▶ What you have to do
In the thread about the Google Cloud outage, which way of using Gmail does captn3m0 or the neighboring commenter report as unreachable, given that the web version is said to be fine?

Google Cloud Is Down - Readit News

Disclosure: I work on Google Cloud (but disclaimer, I'm on vacation and so not much use to you!).

We're having what appears to be a serious networking outage. It's disrupting everything, including unfortunately the tooling we usually use to communicate across the company about outages.

There are backup plans, of course, but I wanted to at least come here to say: you're not crazy, nothing is lost (to those concerns downthread), but there is serious packet loss at the least. You'll have to wait for someone actually involved in the incident to say more.

boulos · 6 years ago

To clarify something: this outage doesn’t appear to be global, but it is hitting us particularly hard in parts of the US. So for the folks with working VMs in Mumbai, you’re not crazy. But for everyone with sadness in us-central1, the team is on it.

digaozao · 6 years ago

It seems global to me. This is really strange compared to AWS. I don't remember an outage there (other than s3) impacting instances or networking globally.

captn3m0 · 6 years ago

Some services are still impacted globally. Gmail over IMAP is unreachable for me. (Edit: gmail web is fine)

ls612 · 6 years ago

I’m from the US and in Australia right now. Both me and my friends in the US are experiencing outages across google properties and Snapchat, so it’s pretty global.

the-rc · 6 years ago

Fiber cut? SDN bug that causes traffic to be misdirected? One or more core routers swallowing or corrupting packets?

falcon2_0 · 6 years ago

It seemed to be congestion in the North East US.

odiroot · 6 years ago

> including unfortunately the tooling we usually use to communicate across the company about outages.

There's some irony in that.

boulos · 6 years ago

Edit: and I agree!

▶ Dataset content
["O", 0.1713, 0.8436, 0.6188], ["In", 0.8493, 0.7034, 0.8171], ["O", 0.005, 0.0159, 0.6196], ["In", 0.2861, 0.1792, 0.8796], ["In", 0.6356, 0.5861, 0.7598], ["In", 0.8232, 0.2707, 0.8796], ["In", 0.0417, 0.9248, 0.7556], ["In", 0.9165, 0.6152, 0.7068]]}, "structure_after_r2scan": {"lattice_angstrom": [[9.228, 5.328, 0.0], [-9.228, 5.328, 0.0], [0.0, 0.0, 46.938]], "sites_fractional": [["Si", 0.0003, 0.498, 0.5833], ["Si", 0.1684, 0.8348, 0.5845], ["Si", 0.0008, 0.001, 0.5835], ["Si", 0.168, 0.3381, 0.5832], ["Si", 0.3341, 0.6668, 0.5853], ["Si", 0.3312, 0.1665, 0.5843], ["Si", 0.4999, 0.4986, 0.5844], ["Si", 0.6668, 0.8316, 0.5834], ["Si", 0.4999, 0.9988, 0.5842], ["Si", 0.6653, 0.3305, 0.5843], ["Si", 0.8346, 0.6649, 0.5836], ["Si", 0.8321, 0.1638, 0.5838], ["C", 0.1671, 0.6666, 0.5711], ["C", 0.3344, 0.0013, 0.5711], ["C", 0.1666, 0.168, 0.5707], ["C", 0.3359, 0.5022, 0.5705], ["C", 0.5006, 0.8333, 0.5709], ["C", 0.4996, 0.332, 0.5712], ["C", 0.6674, 0.6652, 0.5708], ["C", 0.8332, 0.9986, 0.5705], ["C", 0.6664, 0.1656, 0.5707], ["C", 0.8323, 0.4976, 0.5708], ["C", 0.0004, 0.8335, 0.5708], ["C", 0.9982, 0.3314, 0.5703], ["Si", 0.1669, 0.6666, 0.5306], ["Si", 0.3336, 0.0003, 0.5305], ["Si", 0.1667, 0.1668, 0.5303], ["Si", 0.3341, 0.5008, 0.5304], ["Si", 0.4999, 0.8332, 0.5305], ["Si", 0.4998, 0.333, 0.5305], ["Si", 0.6666, 0.6663, 0.5303], ["Si", 0.8332, 0.9997, 0.5302], ["Si", 0.6665, 0.1665, 0.5304], ["Si", 0.8328, 0.4993, 0.5303], ["Si", 0.9999, 0.8332, 0.5304], ["Si", 0.9994, 0.3328, 0.5301], ["C", 0.1667, 0.5, 0.5169], ["C", 0.3333, 0.8333, 0.5169], ["C", 0.1667, 1.0, 0.5169], ["C", 0.3333, 0.3333, 0.5169], ["C", 0.5, 0.6667, 0.5169], ["C", 0.5, 0.1667, 0.5169], ["C", 0.6667, 0.5, 0.5169], ["C", 0.8333, 0.8333, 0.5169], ["C", 0.6667, 1.0, 0.5169], ["C", 0.8333, 0.3333, 0.5169], ["C", 0.0, 0.6667, 0.5169], ["C", 0.0, 0.1667, 0.5169], ["Si", 0.1667, 0.5, 0.4766], ["Si", 0.3333, 0.8333, 0.4766], ["Si", 0.1667, 1.0, 0.4766], ["Si", 0.3333, 0.3333, 0.4766], ["Si", 0.5, 0.6667, 0.4766], ["Si", 0.5, 0.1667, 0.4766], ["Si", 0.6667, 0.5, 0.4766], ["Si", 0.8333, 0.8333, 0.4766], ["Si", 0.6667, 1.0, 0.4766], ["Si", 0.8333, 0.3333, 0.4766], ["Si", 0.0, 0.6667, 0.4766], ["Si", 0.0, 0.1667, 0.4766], ["C", 0.1667, 0.6667, 0.4631], ["C", 0.3333, 0.0, 0.4631], ["C", 0.1667, 0.1667, 0.4631], ["C", 0.3333, 0.5, 0.4631], ["C", 0.5, 0.8333, 0.4631], ["C", 0.5, 0.3333, 0.4631], ["C", 0.6667, 0.6667, 0.4631], ["C", 0.8333, 0.0, 0.4631], ["C", 0.6667, 0.1667, 0.4631], ["C", 0.8333, 0.5, 0.4631], ["C", 0.0, 0.8333, 0.4631], ["C", 0.0, 0.3333, 0.4631], ["Si", 0.1667, 0.6667, 0.4229], ["Si", 0.3333, 0.0, 0.4229], ["Si", 0.1667, 0.1667, 0.4229], ["Si", 0.3333, 0.5, 0.4229], ["Si", 0.5, 0.8333, 0.4229], ["Si", 0.5, 0.3333, 0.4229], ["Si", 0.6667, 0.6667, 0.4229], ["Si", 0.8333, 0.0, 0.4229], ["Si", 0.6667, 0.1667, 0.4229], ["Si", 0.8333, 0.5, 0.4229], ["Si", 0.0, 0.8333, 0.4229], ["Si", 0.0, 0.3333, 0.4229], ["C", 1.0, 0.5, 0.4096], ["C", 0.1667, 0.8333, 0.4096], ["C", 0.0, 0.0, 0.4096], ["C", 0.1667, 0.3333, 0.4096], ["C", 0.3333, 0.6667, 0.4096], ["C", 0.3333, 0.1667, 0.4096], ["C", 0.5, 0.5, 0.4096], ["C", 0.6667, 0.8333, 0.4096], ["C", 0.5, 1.0, 0.4096], ["C", 0.6667, 0.3333, 0.4096], ["C", 0.8333, 0.6667, 0.4096], ["C", 0.8333, 0.1667, 0.4096], ["Si", 1.0, 0.5, 0.3693], ["Si", 0.1667, 0.8333, 0.3693], ["Si", 0.0, 0.0, 0.3693], ["Si", 0.1667, 0.3333, 0.3693], ["Si", 0.3333, 0.6667, 0.3693], ["Si", 0.3333, 0.1667, 0.3693], ["Si", 0.5, 0.5, 0.3693], ["Si", 0.6667, 0.8333, 0.3693], ["Si", 0.5, 1.0, 0.3693], ["Si", 0.6667, 0.3333, 0.3693], ["Si", 0.8333, 0.6667, 0.3693], ["Si", 0.8333, 0.1667, 0.3693], ["C", 0.1667, 0.6667, 0.3558], ["C", 0.3333, 0.0, 0.3558], ["C", 0.1667, 0.1667, 0.3558], ["C", 0.3333, 0.5, 0.3558], ["C", 0.5, 0.8333, 0.3558], ["C", 0.5, 0.3333, 0.3558], ["C", 0.6667, 0.6667, 0.3558], ["C", 0.8333, 0.0, 0.3558], ["C", 0.6667, 0.1667, 0.3558], ["C", 0.8333, 0.5, 0.3558], ["C", 0.0, 0.8333, 0.3558], ["C", 0.0, 0.3333, 0.3558], ["H", 0.1667, 0.6667, 0.333], ["H", 0.3333, 0.0, 0.333], ["H", 0.1667, 0.1667, 0.333], ["H", 0.3333, 0.5, 0.333], ["H", 0.5, 0.8333, 0.333], ["H", 0.5, 0.3333, 0.333], ["H", 0.6667, 0.6667, 0.333], ["H", 0.8333, 0.0, 0.333], ["H", 0.6667, 0.1667, 0.333], ["H", 0.8333, 0.5, 0.333], ["H", 0.0, 0.8333, 0.333], ["H", 0.0, 0.3333, 0.333], ["Si", 0.998, 0.4989, 0.9993], ["Si", 0.1672, 0.8339, 0.9998], ["Si", 0.9984, 0.001, 0.0007], ["Si", 0.1641, 0.3313, 0.0003], ["Si", 0.3328, 0.6649, 0.0001], ["Si", 0.3335, 0.1675, 0.9999], ["Si", 0.502, 0.5034, 0.0002], ["Si", 0.6676, 0.8363, 0.9993], ["Si", 0.4986, 0.9994, 0.9983], ["Si", 0.6645, 0.3327, 0.0007], ["Si", 0.8338, 0.6665, 0.9997], ["Si", 0.8306, 0.1665, 0.9991], ["C", 0.1659, 0.6664, 0.0126], ["C", 0.3326, 0.0, 0.013], ["C", 0.1664, 0.1667, 0.0135], ["C", 0.3324, 0.4985, 0.0132], ["C", 0.4989, 0.8329, 0.0125], ["C", 0.4989, 0.3348, 0.0133], ["C", 0.6684, 0.6689, 0.0132], ["C", 0.8329, 0.0015, 0.0134], ["C", 0.6646, 0.1658, 0.013], ["C", 0.8329, 0.4997, 0.0131], ["C", 0.0003, 0.8338, 0.0128], ["C", 0.9989, 0.3336, 0.0129], ["Si", 0.1665, 0.6667, 0.0533], ["Si", 0.3333, 0.9999, 0.0533], ["Si", 0.1667, 0.1666, 0.0536], ["Si", 0.3331, 0.4995, 0.0536], ["Si", 0.4999, 0.8335, 0.0531], ["Si", 0.4995, 0.3335, 0.0535], ["Si", 0.6671, 0.6671, 0.0534], ["Si", 0.8331, 0.0003, 0.0535], ["Si", 0.6662, 0.166, 0.0532], ["Si", 0.8333, 0.4998, 0.0535], ["Si", 0.0, 0.8334, 0.0534], ["Si", 0.9995, 0.3333, 0.0533], ["C", 0.1667, 0.5, 0.0669], ["C", 0.3333, 0.8333, 0.0669], ["C", 0.1667, 1.0, 0.0669], ["C", 0.3333, 0.3333, 0.0669], ["C", 0.5, 0.6667, 0.0669], ["C", 0.5, 0.1667, 0.0669], ["C", 0.6667, 0.5, 0.0669], ["C", 0.8333, 0.8333, 0.0669], ["C", 0.6667, 1.0, 0.0669], ["C", 0.8333, 0.3333, 0.0669], ["C", 0.0, 0.6667, 0.0669], ["C", 0.0, 0.1667, 0.0669], ["Si", 0.1667, 0.5, 0.1073], ["Si", 0.3333, 0.8333, 0.1073], ["Si", 0.1667, 1.0, 0.1073], ["Si", 0.3333, 0.3333, 0.1073], ["Si", 0.5, 0.6667, 0.1073], ["Si", 0.5, 0.1667, 0.1073], ["Si", 0.6667, 0.5, 0.1073], ["Si", 0.8333, 0.8333, 0.1073], ["Si", 0.6667, 1.0, 0.1073], ["Si", 0.8333, 0.3333, 0.1073], ["Si", 0.0, 0.6667, 0.1073], ["Si", 0.0, 0.1667, 0.1073], ["C", 0.1667, 0.6667, 0.1207], ["C", 0.3333, 0.0, 0.1207], ["C", 0.1667, 0.1667, 0.1207], ["C", 0.3333, 0.5, 0.1207], ["C", 0.5, 0.8333, 0.1207], ["C", 0.5, 0.3333, 0.1207], ["C", 0.6667, 0.6667, 0.1207], ["C", 0.8333, 0.0, 0.1207], ["C", 0.6667, 0.1667, 0.1207], ["C", 0.8333, 0.5, 0.1207], ["C", 0.0, 0.8333, 0.1207], ["C", 0.0, 0.3333, 0.1207], ["Si", 0.1667, 0.6667, 0.1609], ["Si", 0.3333, 0.0, 0.1609], ["Si", 0.1667, 0.1667, 0.1609], ["Si", 0.3333, 0.5, 0.1609], ["Si", 0.5, 0.8333, 0.1609], ["Si", 0.5, 0.3333, 0.1609], ["Si", 0.6667, 0.6667, 0.1609], ["Si", 0.8333, 0.0, 0.1609], ["Si", 0.6667, 0.1667, 0.1609], ["Si", 0.8333, 0.5, 0.1609], ["Si", 0.0, 0.8333, 0.1609], ["Si", 0.0, 0.3333, 0.1609], ["C", 1.0, 0.5, 0.1742], ["C", 0.1667, 0.8333, 0.1742], ["C", 0.0, 0.0, 0.1742], ["C", 0.1667, 0.3333, 0.1742], ["C", 0.3333, 0.6667, 0.1742], ["C", 0.3333, 0.1667, 0.1742], ["C", 0.5, 0.5, 0.1742], ["C", 0.6667, 0.8333, 0.1742], ["C", 0.5, 1.0, 0.1742], ["C", 0.6667, 0.3333, 0.1742], ["C", 0.8333, 0.6667, 0.1742], ["C", 0.8333, 0.1667, 0.1742], ["Si", 1.0, 0.5, 0.2146], ["Si", 0.1667, 0.8333, 0.2146], ["Si", 0.0, 0.0, 0.2146], ["Si", 0.1667, 0.3333, 0.2146], ["Si", 0.3333, 0.6667, 0.2146], ["Si", 0.3333, 0.1667, 0.2146], ["Si", 0.5, 0.5, 0.2146], ["Si", 0.6667, 0.8333, 0.2146], ["Si", 0.5, 1.0, 0.2146], ["Si", 0.6667, 0.3333, 0.2146], ["Si", 0.8333, 0.6667, 0.2146], ["Si", 0.8333, 0.1667, 0.2146], ["C", 0.1667, 0.6667, 0.228], ["C", 0.3333, 0.0, 0.228], ["C", 0.1667, 0.1667, 0.228], ["C", 0.3333, 0.5, 0.228], ["C", 0.5, 0.8333, 0.228], ["C", 0.5, 0.3333, 0.228], ["C", 0.6667, 0.6667, 0.228], ["C", 0.8333, 0.0, 0.228], ["C", 0.6667, 0.1667, 0.228], ["C", 0.8333, 0.5, 0.228], ["C", 0.0, 0.8333, 0.228], ["C", 0.0, 0.3333, 0.228], ["H", 0.1667, 0.6667, 0.2508], ["H", 0.3333, 0.0, 0.2508], ["H", 0.1667, 0.1667, 0.2508], ["H", 0.3333, 0.5, 0.2508], ["H", 0.5, 0.8333, 0.2508], ["H", 0.5, 0.3333, 0.2508], ["H", 0.6667, 0.6667, 0.2508], ["H", 0.8333, 0.0, 0.2508], ["H", 0.6667, 0.1667, 0.2508], ["H", 0.8333, 0.5, 0.2508], ["H", 0.0, 0.8333, 0.2508], ["H", 0.0, 0.3333, 0.2508], ["O", 0.8246, 0.1532, 0.619], ["In", 0.5998, 0.127, 0.7098], ["O", 0.4984, 0.3068, 0.6752], ["In", 0.6572, 0.4787, 0.6489], ["O", 0.2924, 0.622, 0.9076], ["O", 0.1419, 0.2221, 0.8556], ["In", 0.4626, 0.1354, 0.6465], ["In", 0.6907, 0.7032, 0.9402], ["O", 0.0285, 0.0292, 0.9084], ["In", 0.8638, 0.3222, 0.6471], ["In", 0.1549, 0.1975, 0.6422], ["O", 0.8355, 0.6628, 0.9645], ["In", 0.5175, 0.1639, 0.9385], ["In", 0.2848, 0.8783, 0.8262], ["O", 0.3213, 0.6474, 0.9649], ["O", 0.8511, 0.4954, 0.6669], ["O", 0.8303, 0.1807, 0.791], ["In", 0.1715, 0.6669, 0.9391], ["In", 0.4554, 0.8021, 0.7647], ["In", 0.6502, 0.0521, 0.8247], ["O", 0.322, 0.1673, 0.6199], ["O", 0.609, 0.7599, 0.7449], ["O", 0.326, 0.2219, 0.7949], ["In", 0.9805, 0.1661, 0.9392], ["O", 0.2883, 0.6434, 0.7346], ["In", 0.8686, 0.9476, 0.8762], ["O", 0.492, 0.9972, 0.9639], ["O", 0.7424, 0.6141, 0.7204], ["O", 0.6711, 0.8282, 0.6189], ["In", 0.3317, 0.4792, 0.9406], ["O", 0.901, 0.9447, 0.7281], ["In", 0.7002, 0.7809, 0.7042], ["O", 0.4563, 0.8915, 0.8497], ["In", 0.855, 0.8326, 0.6444], ["O", 0.6584, 0.3359, 0.9659], ["O", 0.8397, 0.66, 0.6192], ["O", 0.3282, 0.4739, 0.6801], ["O", 0.5202, 0.8088, 0.6779], ["O", 0.1605, 0.3254, 0.9647], ["O", 0.4834, 0.311, 0.8611], ["O", 0.3234, 0.3601, 0.9055], ["O", 0.4286, 0.4101, 0.7457], ["O", 0.1428, 0.437, 0.7874], ["O", 0.418, 0.5645, 0.8606], ["O", 0.0032, 0.6346, 0.9114], ["In", 0.9577, 0.3774, 0.8153], ["In", 0.3501, 0.8003, 0.7014], ["In", 0.4146, 0.1256, 0.7642], ["O", 0.9148, 0.9056, 0.8359], ["In", 0.1963, 0.4169, 0.8777], ["O", 0.5084, 0.5203, 0.9649], ["In", 0.8047, 0.9813, 0.7684], ["O", 0.9962, 0.505, 0.9639], ["In", 0.1482, 0.4673, 0.7017], ["O", 0.3353, 0.167, 0.9647], ["O", 0.9972, 0.4922, 0.6184], ["O", 0.0051, 0.3013, 0.9055], ["O", 0.9945, 0.798, 0.6734], ["O", 0.9119, 0.4929, 0.7842], ["O", 0.3372, 0.6716, 0.6198], ["O", 0.5035, 0.0004, 0.6196], ["In", 0.4742, 0.7607, 0.8793], ["In", 0.8161, 0.4806, 0.9371], ["O", 0.1711, 0.3527, 0.6175], ["O", 0.1648, 0.1374, 0.6825], ["In", 0.4488, 0.6194, 0.6482], ["O", 0.0069, 0.2941, 0.6732], ["O", 0.6215, 0.8938, 0.7946], ["O", 0.829, 0.1688, 0.9647], ["O", 0.9735, 0.4657, 0.7277], ["In", 0.1166, 0.6039, 0.764], ["O", 0.6612, 0.3223, 0.6201], ["In", 0.6548, 0.9756, 0.6466], ["O", 0.2459, 0.0828, 0.7361], ["In", 0.1695, 0.9554, 0.6974], ["O", 0.5043, 0.4966, 0.6196], ["O", 0.2747, 0.7922, 0.7854], ["O", 0.7809, 0.5955, 0.8572], ["In", 0.2252, 0.3137, 0.7687], ["O", 0.6742, 0.538, 0.9159], ["O", 0.4536, 0.9574, 0.736], ["In", 0.5488, 0.3046, 0.8211], ["O", 0.6471, 0.5064, 0.8002], ["O", 0.6647, 0.1561, 0.6681], ["O", 0.8173, 0.9645, 0.6734], ["O", 0.2348, 0.0184, 0.8461], ["O", 0.0022, 0.0069, 0.9653], ["In", 0.5742, 0.517, 0.8778], ["O", 0.6734, 0.8447, 0.9647], ["In", 0.1171, 0.0871, 0.8219], ["In", 0.8187, 0.3072, 0.7566], ["O", 0.7386, 0.2803, 0.8374], ["O", 0.6689, 0.7863, 0.8966], ["O", 0.09, 0.7812, 0.731], ["O", 0.1546, 0.6508, 0.6814], ["O", 0.0235, 0.4457, 0.8574], ["O", 0.1424, 0.2966, 0.7266], ["O", 0.3312, 0.0578, 0.9115], ["In", 0.3548, 0.3244, 0.705], ["O", 0.487, 0.0915, 0.8037], ["O", 0.0388, 0.0839, 0.7801], ["O", 0.7042, 0.284, 0.9118], ["O", 0.8478, 0.7781, 0.7776], ["O", 0.1656, 0.8309, 0.9638], ["In", 0.9801, 0.6184, 0.8687], ["O", 0.7668, 0.0598, 0.8628], ["O", 0.3692, 0.9928, 0.6824], ["O", 0.0587, 0.7137, 0.8299], ["O", 0.6613, 0.6617, 0.6656], ["O", 0.7846, 0.1266, 0.73], ["O", 0.6125, 0.2654, 0.7428], ["In", 0.0558, 0.6732, 0.6444], ["In", 0.9571, 0.1312, 0.7038], ["In", 0.1615, 0.9986, 0.9405], ["O", 0.1732, 0.8443, 0.619], ["In", 0.8473, 0.6937, 0.8175], ["O", 0.0034, 0.0074, 0.6191], ["In", 0.2835, 0.1684, 0.8803], ["In", 0.6386, 0.5765, 0.7593], ["In", 0.8225, 0.2606, 0.8801], ["In", 0.0402, 0.9137, 0.7557], ["In", 0.9226, 0.6107, 0.7059]]}, "definitions": "The barrier for holes is the channel's valence edge less the insulator's, and that for electrons is the insulator's conduction edge less the channel's. By our own rule, the glass's valence edge passes over one filled level for every 20 anions, which in oxides usually puts it 0.2 to 0.7 eV under the highest, and with nitrogen can put it further. Its conduction edge passes over up to as many empty levels that are spread over fewer than ten atoms.", "notes_on_the_results": {"known_limit": "Against 12 measured cases on GaN and SiC, ten of this method's conduction edges were within about 0.8 eV, as often high as low. MgO's was about 3 eV too low, and that of an oxide of Al and Ti 1.5 eV too high. So a change in the barrier for electrons between insulators was no better than predicting none. "}, "run_times": ["r²SCAN and HSE06 on the channel's crystal (8 atoms): 8 s on 16 vCPUs (Intel Xeon).", "melt, quench and vibrations of the glass with PET-MAD, 6 runs (115 atoms): 1,498 to 3,510 s each on 4 vCPUs (AMD EPYC, Intel Xeon).", "r²SCAN relaxation of the glass in the DFT code, 6 runs (115 atoms): 99 to 531 s each on 16 vCPUs (AMD EPYC, Intel Xeon).", "levels of the glass in the DFT code, once with HSE06 and twice with dielectric-dependent PBE0, 6 runs (115 atoms): 359 to 813 s each on 16 vCPUs (AMD EPYC, Intel Xeon).", "melt and quench of the insulator on the channel with PET-MAD, 10 runs (290 atoms): 817 to 3,696 s each on 16 vCPUs (AMD EPYC, Intel Xeon).", "r²SCAN relaxation of the stack in the DFT code, 10 runs (386 atoms): 225 to 794 s each on 16 vCPUs (AMD EPYC, Intel Xeon)."]}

▶ Exercise answer
Gmail over IMAP.